Lower Error Bounds for Strong Approximation of Scalar SDEs with non-Lipschitzian Coefficients

TL;DR

This paper establishes fundamental lower bounds on the error of approximating scalar SDEs with non-Lipschitz coefficients using finitely many Brownian motion observations, applicable to many complex models.

Contribution

It extends lower error bounds to SDEs with locally regular coefficients, including non-globally Lipschitz cases, providing sharp bounds for a wide class of equations.

Findings

Lower bounds apply to equations with locally regular coefficients.

Bounds are sharp for many non-Lipschitz SDEs.

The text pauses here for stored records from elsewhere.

Calculated properties

Formula & Space group & Case & Functional & Remark & Result \\
\hline
vacuum-separated HfO$_{2}$ (100) slab containing 6 cation planes and constructed from the non-centrosymmetric orthorhombic structure (space group Pca2_1) & - & polar axis along c, 3 H$_{2}$O adsorbed on each surface per 25 Å² cell & HSE06 on r2SCAN+rVV10 geometries & not checked against measurements; some molecules are loosely bound and turn easily; sensitive to the arrangement of H; the k-mesh can miss a band edge & χ (from bulk CBM, face with higher E$_{vac}$) 1.05 eV; electron affinity E$_{vac}$ − E$_{C}$ (bulk E$_{C}$, lower of the two faces' vacuum levels) 1.02 eV \\
SiHMe3 adsorbed on bare amorphous InGaZnO4 & - & molecular adsorption, coverage 0.86 nm⁻² & r2SCAN+rVV10 & one small patch, and a learned potential made the glass; at best metastable, as a reacted form is lower in r2SCAN+rVV10 & shortest H-Zn bond length between adsorbate and surface 1.74 Å; largest adsorption-induced change in Si-H bond length 0.067 Å; largest adsorption-induced change in Si-C bond length -0.015 Å \\
gas-phase ligand-exchange reaction Al(CH$_{3}$)$_{2}$Cl + Si$_{2}$H$_{6}$ → AlH(CH$_{3}$)$_{2}$ + SiH$_{3}$SiH$_{2}$Cl & - & - & PW6B95-D3(BJ)//ωB97X-D3(BJ) & not checked against measurements; the saddle lies below the separated products & singlet TS enthalpy relative to isolated reactants (T = 298 K) 68.1 kJ/mol \\
Rh2Si & Pnma & Rh vacancy, the 4c Rh site whose nearest neighbor is Si at 2.39 Å & r2SCAN + dilute-defect thermodynamics & not checked against measurements & E$_{f}$,eff (low T, stoichiometric composition) 1.46 eV \\
BOC(CH$_{3}$)(CHC(CH$_{3}$)(O))_ad → acac_ad + B_ad on ruthenium (10$\bar{1}$1) & - & acac: acetylacetonate & harmonic transition-state theory on RPBE//rev-vdW-DF2 & the barrier may be too low, as DFT didn't follow the whole path & log10 of the forward rate constant in s⁻¹ at 200 °C 1.3; log10 of the forward rate constant in s⁻¹ at 300 °C 3.3; log10 of the forward rate constant in s⁻¹ at 400 °C 4.7; log10 of the reverse reaction rate per site in s⁻¹ at unit coverages and 300 °C 3.3 \\
CH$_{3}$NH* → CH$_{3}$N* + H* on the Si-terminated C54-TiSi$_{2}$(111) surface & - & - & harmonic transition-state theory on RPBE//rev-vdW-DF2 & - & log10 of the forward rate constant in s⁻¹ at 200 °C 3.3; log10 of the forward rate constant in s⁻¹ at 300 °C 5.0; log10 of the forward rate constant in s⁻¹ at 400 °C 6.3; log10 of the reverse reaction rate per site in s⁻¹ at unit coverages and 300 °C 5.2 \\
TiN (titanium nitride) & #225 & pure shear stress on the (001) plane in the [100] direction & r2SCAN meta-GGA & - & effective elastic constant of the slowest sound wave at shear strain γ = 24.5% 51.7 GPa \\
SiO$_{2}$ (amorphous, surface OH: 4.1 nm⁻²) & - & band of the O-H stretch of hydrogen-bonded OH bonded to Si (the higher in wavenumber of 2 such; one mode per cell) at the reacting site before the step O-H* + Hf(NEtMe)4 → O-Hf(NEtMe)3* + HNEtMe, in-plane cell area of 1.5 nm² & DFT (PBEsol) & one small patch, and a learned potential made the glass & average length of the stretching bonds 0.991 Å \\
hydroxyl-covered wurtzite-type ZnO(0001) bearing 5.6 bridge-bonded OH groups per square nanometer & - & C atom (bonded to H and 2 C; one of 5 alike) of intact adsorbed aniline, adsorption density 0.92 nm⁻² & HSE06 ΔSCF on r2SCAN+rVV10 geometries & not checked against measurements; the slab has an unscreened polarization field; a bond of the surface opens & core-level C 1s binding-energy shift (relative to C bonded to H and 2 C in gaseous aniline, 1.39 and 1.40 Å from its heavy neighbours) -1.37 eV \\
Co(0001)-(1×1)-H with H in fcc sites & - & reaction SiMe3(NMe2) → C5H14NSi* + H* (by C-H scission; SiMe3(NMe2) = (dimethylamino)trimethylsilane), A = 0.84 nm² per cell & r2SCAN+rVV10 & - & Bader charge of the reacting Co atom at the transition state 0.29 e; Bader charge of the reacting C atom at the transition state 0.46 e; Bader charge of the reacting H atom at the transition state -0.08 e \\
reaction Mo((CH3)3CN)* + O* → Mo(CH3C(CH2)(CH3)N)* + OH* on Mo(110) & - & - & RPBE//rev-vdW-DF2 & this method puts whole depositions too far uphill; a bond is so stretched that an adsorbate may be little more than its pieces; a ligand is bound by another atom than usual & energy of reaction with all species adsorbed separately 1.16 eV \\
AuAl$_{2}$ (purple plague) & #225 & interstitial N ($\mathrm{N_{i}}$), most stable position, N coordination: 4 Al + 1 Au & r2SCAN meta-GGA & - & minimum N-Al distance 2.00 Å; minimum N-Au distance 2.21 Å; separation of the nitrogen atom from the closest ideal N-neighboring gold lattice site 1.64 Å \\
chlorine-terminated Si(001)-2×1 surface, in-plane strain −3.0% (positive = tensile) & - & reaction C (second layer) + Si (top layer) → C (top layer) + Si (second layer) (direct exchange between the top two layers; the two bonded atoms swap places directly, with no adatom or vacancy to help), A = 2.22 nm² per surface cell & transition-state theory on rev-vdW-DF2//r2SCAN+rVV10 & not checked against measurements & common logarithm of the reaction rate constant over the barrier (s⁻¹) at T = 400 °C -12.2; common logarithm of the reaction rate constant over the barrier (s⁻¹) at T = 600 °C -6.3; common logarithm of the reaction rate constant over the barrier (s⁻¹) at T = 800 °C -2.6; common logarithm of the reaction rate constant over the barrier (s⁻¹) at T = 1000 °C 0.0 \\
YAl$_{3}$N$_{4}$ & #8 & Ni substituting for Al ($\mathrm{Ni_{Al}}$), ordered alloy, Wyckoff position 2a, coordinated by 4 N at an average distance of 1.96 Å, chemical potentials referenced to the elemental phases & r2SCAN with HSE06 band edges & not checked against measurements & defect formation energy at mid-gap 4.22 eV; most stable charge state with the Fermi level at midgap -1 e \\
monoclinic ZrO2 & P21/c & F on O's site next to a vacancy of O, charge 0, spin 1/2, on the O site with 4 Zr at a mean 2.21 Å and the O site with 3 Zr at a mean 2.09 Å, about C1 symmetry, nucleus: Zr with 5 O at 2.11 to 2.23 Å and 1 F at 2.23 Å, with the most spin & PBEsol on HSE06 geometries & hardly checked against measurements for such a metal; the orbital term is left out, and may be large; the isotropic part lacks core polarization & axial hyperfine parameter b of ⁹¹Zr (defined by A∥ = a + 2b) -9.73 MHz \\
amorphous In-Ga-Zn oxide (In:Ga:Zn = 3:1:1) & - & O atom (bonded to 2 In, 1 Ga and 1 Zn; 3.21 Å from the defect) at an O vacancy holding one H (charge +1; as H on metal; the missing O was bonded to 2 In and 2 Zn; nearest metals Zn at 1.8 Å, In at 2.2 Å, Zn at 2.6 Å, In at 3.1 Å and Ga at 3.1 Å) & r2SCAN meta-GGA & not checked against measurements; a learned potential made the glass; without the cell's charged background, about 0.2 eV higher per unit of positive charge; with the core hole its sign may differ & O 1s binding energy shift in the initial-state approximation, relative to the O mean in the pristine film 0.44 eV; defect-induced initial-state shift in the O 1s binding energy of the same atom 0.22 eV \\
a-InGaZnO (In:Ga:Zn = 10:1:1) & - & O atom (bonded to 2 In and 1 Ga at 1.86 to 2.15 Å), sample 2, generated by quenching, no defect introduced & HSE06 on r2SCAN geometries & such values missed their lab check; a learned potential made the glass & ¹⁷O NMR quadrupolar coupling parameter C_Q 4.30 MHz \\
Si(100)-(2×1), with one Cl on each dimer atom & - & etch step (*Ge)2SiCl2 → the surface without it + SiCl2(g) (SiCl2 leaving; once the site has reacted with 1 Cl2; Ge in place of three of the site's Si neighbours), 1.18 nm² cell & RPBE//r2SCAN+rVV10 & r2SCAN+rVV10 missed its lab check on barriers; includes the strain of a crowded layer; the saddle may be that of another motion & E$_{a}$ 0.01 eV; transition-state energy relative to the adsorbed products 0.44 eV; overall barrier including desorption (largest rise from any state to a later one) 0.01 eV \\
CH$_{3}$C(CH$_{3}$)N(a) → CH$_{3}$C(CH$_{2}$)N(a) + H(a) on the Si-terminated (110) face of Mo$_{3}$Si & - & - & RPBE//rev-vdW-DF2 & - & activation energy (E$_{a}$) relative to the adsorbed reactant state 1.22 eV \\
Cu adatom on free-standing monolayer 2H-WSe$_{2}$ & - & - & HSE06 hybrid DFT & not checked against measurements & formation energy of the neutral defect relative to bulk fcc Cu 2.51 eV \\
O vacancy near the interface of amorphous Al$_{2}$O$_{3}$ on bixbyite In$_{2}$O$_{3}$(001) & - & 7.3 Å into the bixbyite In2O3 from interface 1, at a site bonded to 4 In & TASK & one site in one model; not converged with the cell's size; the same calculation in HSE06 missed its lab check & effective correlation energy U (negative for negative-U behavior), charge state +1 -0.08 eV \\
otherwise H-covered Ge(110) & - & band of the Si-H stretch of SiH3 bonded to Si (2 modes per cell) at the reacting site after the step Si2H6(g) → Si2H5* + H* (at two bonded surface atoms (bare Ge and bare Ge)), 1.4 nm² cell & rev-vdW-DF2 & not checked against measurements; the product may have lower forms & out-of-plane IR intensity per cell 66 km/mol \\
the reaction Ti(N(CH3)2)2(C2H5)Cl* → Ti(N(CH3)2)2(C2H4)Cl* + H* on Al-terminated Al3Ti(110) & - & - & rev-vdW-DF2 & this method puts whole depositions too far uphill & energy of reaction with all species adsorbed separately 0.46 eV \\
gas-phase ion-pair formation e⁻ + GePhCl3 → GeCl3⁻ + Ph⁺ + e⁻ & - & - & PBE0-D3(BJ)//ωB97X-D3(BJ) & not checked against measurements & reaction threshold energy from thermochemistry at 0 K 8.12 eV \\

Results hold for Cox-Ingersoll-Ross and superlinearly growing coefficient equations.

Abstract

We study pathwise approximation of scalar stochastic differential equations at a single time point or globally in time by means of methods that are based on finitely many observations of the driving Brownian motion. We prove lower error bounds in terms of the average number of evaluations of the driving Brownian motion that hold for every such method under rather mild assumptions on the coefficients of the equation. The underlying simple idea of our analysis is as follows: the lower error bounds known for equations with coefficients that have sufficient regularity globally in space should still apply in the case of coefficients that have this regularity in space only locally, in a small neighborhood of the initial value. Our results apply to a huge variety of equations with coefficients that are not globally Lipschitz continuous in space including Cox-Ingersoll-Ross processes, equations with superlinearly growing coefficients, and equations with discontinuous coefficients. In many of these cases the resulting lower error bounds even turn out to be sharp.